> **ASSIGNED TASK**: Scan the entries that follow for the word "type", then report every line in which it appears.

▬▬▬

At the r2SCAN level, hexagonal V3CoS6 (P6322, No. 182) shows a D_calc of 4.28 g/cm³. According to r2SCAN+rVV10, trigonal Ga2AgCsCl8 (P-3, No. 147) has a mean Bader atomic volume of cesium of 37.0 Å^3, a mean Bader atomic volume of silver of 19.3 Å^3, a mean Bader atomic volume of gallium of 11.0 Å^3 and a mean Bader atomic volume of chlorine of 30.8 Å^3. At the r2SCAN level, tetragonal CuMgBaAs2 (I-4m2, No. 119) shows a Ba-5d N(EF) per eV per Ba atom of 0.18, a Cu-3d N(EF) per eV per Cu atom of 0.38, an As-4s N(EF) per eV per As atom of 0.009 and an As-4p N(EF) per eV per As atom of 0.83. According to r2SCAN, tetragonal WLa3N5 (I4/mcm, No. 140) has a single-crystal elastic constant C11 of 207 GPa, a single-crystal elastic constant C12 of 62.6 GPa, a single-crystal elastic constant C13 of 95.4 GPa, a single-crystal elastic constant C33 of 245 GPa, a single-crystal elastic constant C44 of 76.8 GPa and a single-crystal elastic constant C66 of 49.8 GPa. According to r2SCAN+U+rVV10, trigonal CrBaKCl6 (P-31c, No. 163) has a hull distance of 79 meV/atom and a D_calc of 2.79 g/cm³. At the HSE06 level, tetragonal VCs2F4 (I4/mmm, No. 139) shows a magnitude of the largest V magnetic moment within atomic spheres of 2.27 μ_B. At the r2SCAN level, tetragonal Pd2RhTi (P4/mmm, No. 123) shows a bulk modulus of 215 GPa. At the r2SCAN level, Sc5GaAl2 (I4/mcm) shows an EFG Vzz (Ga) of 0.16 ×10²¹ V/m², a η of the EFG at Ga of 0.00, an absolute value of eQV_zz/h at the gallium nucleus of 0.670 MHz, a highest-frequency Ga NQR line of 0.335 MHz, an EFG Vzz (Al) of -1.55 ×10²¹ V/m² and a η of the EFG at Al of 0.53. At the r2SCAN level, tetragonal ZnRu2Nb (P4/mmm, No. 123) shows an E_f of -0.32 eV per atom. At the r2SCAN level, cubic Ta3LaBa4O12 (Im-3m, No. 229) shows an imaginary part of the interband dielectric function at 0.5 eV of 0.76, an imaginary part of the interband dielectric function at 0.75 eV of 0.04, an imaginary part of the interband dielectric function at 1 eV of 0.34, an imaginary part of the interband dielectric function at 1.25 eV of 1.3, an imaginary part of the interband dielectric function at 1.5 eV of 1.6 and an imaginary part of the interband dielectric function at 2 eV of 0.39. At the r2SCAN level, rhombohedral ordered Na0.625Li0.375Br (R-3m, No. 166) shows an ab-plane effective electron mass of 0.35 m₀ and an effective mass of electrons along the crystallographic c axis of 0.34 m₀. At the r2SCAN+SOC level, monoclinic CrGeSe3 (P21/m, No. 11) shows a magnetic anisotropy constant K of 0.41 MJ/m³ and a magnetic anisotropy energy (MAE) of 0.28 meV per magnetic atom. At the HSE06 level, triclinic V4Si4O13 (P-1, No. 2) shows a calculated E_gap of 1.09 eV. According to HSE06, monoclinic TaMg2Na3O6 (C2/m, No. 12) has a calculated E_gap of 6.09 eV. At the r2SCAN level, KNiAu3(CN)6 (P312) shows a dNN(C–N) of 1.16 Å, a dNN(Au–C) of 1.98 Å, a dNN(Ni–N) of 2.06 Å and a dNN(K–N) of 2.93 Å. According to r2SCAN, orthorhombic KFr3F4 (Cmmm, No. 65) has an E_f of -2.77 eV per atom. According to r2SCAN, orthorhombic Sn3ZnLa4 (Pmm2, No. 25) has a bulk modulus of 55 GPa. According to HSE06, cubic Sc2ZnTe4 (Fd-3m, No. 227) has a calculated E_gap of 0.19 eV. At the r2SCAN level, cubic InHf3 (Pm-3m, No. 221) shows a Hf-5d N(EF) per eV per Hf atom of 0.80, an In-5s N(EF) per eV per In atom of 0.017 and an In-5p N(EF) per eV per In atom of 0.22. At the r2SCAN level, orthorhombic TbLiO2 (Pnma, No. 62) shows an effective mass of electrons of 1.10 m₀. At the r2SCAN level, hexagonal ScTlS2 (P63/mmc, No. 194) shows an ab-plane effective electron mass of 0.98 m₀ and an effective mass of electrons along the crystallographic c axis of 1.7 m₀. At the r2SCAN+rVV10 level, orthorhombic SnAu2BaSe4 (I222, No. 23) shows a bulk modulus of 32 GPa. At the r2SCAN+SOC level, orthorhombic Ga2Co3Mn3 (Pmmm, No. 47) shows a magnetic anisotropy constant K of 0.13 MJ/m³, a magnetic anisotropy energy (MAE) of 0.014 meV per magnetic atom, an anisotropy field of 0.19 T, a magnetic hardness parameter √(K/(μ₀M_s²)) of 0.23, a theoretical limit of the magnetic energy product (BH)_max of 238 kJ/m³ and a spin magnetization of 1.75 T. According to r2SCAN, hexagonal Tl (P63/mmc, No. 194) has an EFG Vzz (Tl) of -3.82 ×10²¹ V/m² and a η of the EFG at Tl of 0.00.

hexagonal Tl2Pd3Ca [P6mm] by r²SCAN => mean atomic volume 21.4 Å³/atom
cubic Pt3Zn2O8 [P4332] by r²SCAN => net spin moment 0.00 μB/atom
tetragonal Al2Ga3ZnZr2 [I4mm] by r²SCAN => electron-phonon resistivity at 300 K 14.1 μΩ-cm
tetragonal TiPb2GeO6 [I4mm], temperature: 300, bands: hse06, carriers: holes, doping: 19 by AMSET (r²SCAN's bands fitted to HSE06's, with spin-orbit coupling) => AMSET-predicted Seebeck coefficient α at nh = 10¹⁹ cm⁻³ and T = 300 K 250 μV/K, AMSET-calculated p-type power factor maximized over carrier concentration at 300 K 13.2 μW/(cm K²), p-type zT_max at 300 K for an assumed κ_lat 0.27
tetragonal W2TaB2 [P4/mbm] by r²SCAN => heat of formation -0.40 eV/atom
monoclinic TlKSe [P21/m] by r²SCAN => crystallographic density Dx 5.11 g/cm³, crystal binding energy relative to isolated atoms 2.72 eV/atom
cubic Tc2MoTi [Fm-3m] by r²SCAN => heat of formation -0.40 eV/atom
alpha-B2O3 [P3121] by r²SCAN => Wigner coherence term as a fraction of the total lattice thermal conductivity at 300 K (r2SCAN, Boltzmann transport) 4 %, max/min LTC anisotropy at 300 K (DFT-r2SCAN + BTE) 2.17, 300 K lattice thermal conductivity (LTC) in the lowest-κ direction from r2SCAN Boltzmann transport calculations 5.05 W/m·K, r2SCAN BTE mode-averaged phonon linewidth normalized by frequency at 300 K 1.1 %, max. principal κL (300 K, BTE, r2SCAN) 10.97 W/m·K, isotope-pure κph at T = 300 K, averaged over directions (BTE, r2SCAN) 9.33 W/m·K
monoclinic Nb7AcBa2O17 [P2/m], wavelength: 555, thickness: 200 by r²SCAN, for the best-conducting or the mean polarisation (remark: above a zero of ε1 at 1.43 eV that is too damped to count) => lowest plasmon energy (best-conducting or mean polarization) 13.55 eV
CrB-type SrSi [Cmcm] by r²SCAN => mean atomic volume 27.7 Å³/atom; vs observed: volume = 27.64 Å³/atom (diffraction)
rhombohedral Bi2S3 [R-3m], start: r²SCAN by GW (G0W0 from r²SCAN) => calculated band gap 1.33 eV; vs observed: Bi2S3 (orthorhombic, Pnma): band gap = 1.3 eV
hexagonal AlCuLu [P-62m] by r²SCAN+rVV10 => mean atomic volume 17.7 Å³/atom
Lu2In4O9 [P-3c1] by r²SCAN => r2SCAN electronic dielectric constant 4.24
LiBO2 [Cmc21], gap: G0W0 by the Bethe-Salpeter equation (on r²SCAN's bands) => BSE-calculated electron–hole binding energy of the lowest-lying spin-singlet exciton 1.104 eV, first bright exciton energy above S1 44 meV, total oscillator strength density of the lowest-lying bright exciton 2.56 per nm³, oscillator strength of the first bright exciton along its strongest polarization direction 7.7 per nm³, ΔEST 30.8 meV
trigonal NbLiTeO6 [P3] by vdW-DF-cx => mean atomic volume 12.4 Å³/atom
monoclinic TiThCl8 [C2] by r²SCAN+rVV10 with independent particles and HSE06's gap => ε∞ (IPA) 3.64, Abbe number (νd) 17.0, polarization-dependent absorption edge shift 0.09 eV, theoretical maximum solar cell efficiency for a film 500 nm thick 0.8 %, absorption coefficient at 589 nm 0.00 per μm
orthorhombic MgCs2Br4 [Pnma] by r²SCAN => heat of formation -1.93 eV/atom
monoclinic Cd2Rb2TeO6 [C2/m] by r²SCAN => crystallographic density Dx 5.59 g/cm³, energy relative to competing phases -28 meV atom⁻¹, crystal binding energy relative to isolated atoms 3.54 eV/atom
YVO4 [I41/amd] by r²SCAN+rVV10 => min ω_opt(Γ) 82 cm⁻¹, highest zone-centre vibrational frequency including the LO shift 974 cm⁻¹
Na3SbSeS3 [R3m] by HSE => mean atomic volume 24.3 Å³/atom
orthorhombic Nb2Ba2O7 [Cmc21] by r²SCAN => net spin moment 0.00 μB/atom
orthorhombic HfPdBaS3 [Cmcm] by r²SCAN (remark: without LO-TO splitting) => highest Γ-point phonon frequency 326 cm⁻¹
tetragonal WTiB2O8 [I-4] by HSE => calculated band gap 3.37 eV
hexagonal Pr3AgLi2Cl12 [P-6], temperature: 300 by PET-OMat, anharmonic (SCPH), on a structure that the potential relaxed and DFT didn't => lowest static phonon frequency in the supercell at 300 K (SCPH, machine-learned potential) -20 cm⁻¹, lowest static phonon frequency among unit-cell-doubling modes at 300 K from SCPH using a machine-learning interatomic potential -19 cm⁻¹, static SCPH frequency of the lowest zone-center optical mode (when polar) at 300 K using an MLIP -20 cm⁻¹, SCPH anharmonicity parameter σ at T = 300 K with quantum nuclear motion, using a machine-learning interatomic potential 0.42, σ^A (300 K, SCPH, MLIP, no zero-point motion) 0.42
Ba2Ag2Te3 [R-3m] by r²SCAN+rVV10 => net spin moment 0.00 μB/atom
hexagonal Nb2BAs [P63/mmc] by r²SCAN => spin polarization of the current (negative for minority spin) 0.0 %
rhombohedral InRh3Tb2 [R-3m] by a learned potential, quasi-harmonic to first order, on a structure that the potential relaxed and DFT didn't => thermal expansion coefficient along the c axis at 300 K from a machine-learned potential 15.5 ppm/°C
cubic CaBa [Pm-3m] by isotropic Eliashberg theory in PBEsol => isotropic Eliashberg Tc 0.1 K
In2HfF6 [P-3m1] by r²SCAN+rVV10 => net spin moment 0.00 μB/atom
orthorhombic Al3Li2O4N [Cmc21] by r²SCAN => crystallographic density Dx 2.86 g/cm³, energy relative to competing phases 23 meV atom⁻¹, crystal binding energy relative to isolated atoms 5.69 eV/atom
orthorhombic In3MgLi2 [Pmma], wavelength: 190, thickness: 10 by r²SCAN, from the optical spectrum => ωp,intra 5.81 eV
tetragonal BiNaCs2Br6 [I4/m], temperature: 300, bands: hse06, carriers: holes, doping: 19 by strained cells' levels (r²SCAN, without spin-orbit coupling) => valence-band deformation potential 0.7 eV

▬▬▬

> **TASK SOLUTION**:
tetragonal TiPb2GeO6 [I4mm], temperature: 300, bands: hse06, carriers: holes, doping: 19 by AMSET (r²SCAN's bands fitted to HSE06's, with spin-orbit coupling) => AMSET-predicted Seebeck coefficient α at nh = 10¹⁹ cm⁻³ and T = 300 K 250 μV/K, AMSET-calculated p-type power factor maximized over carrier concentration at 300 K 13.2 μW/(cm K²), p-type zT_max at 300 K for an assumed κ_lat 0.27
CrB-type SrSi [Cmcm] by r²SCAN => mean atomic volume 27.7 Å³/atom; vs observed: volume = 27.64 Å³/atom (diffraction)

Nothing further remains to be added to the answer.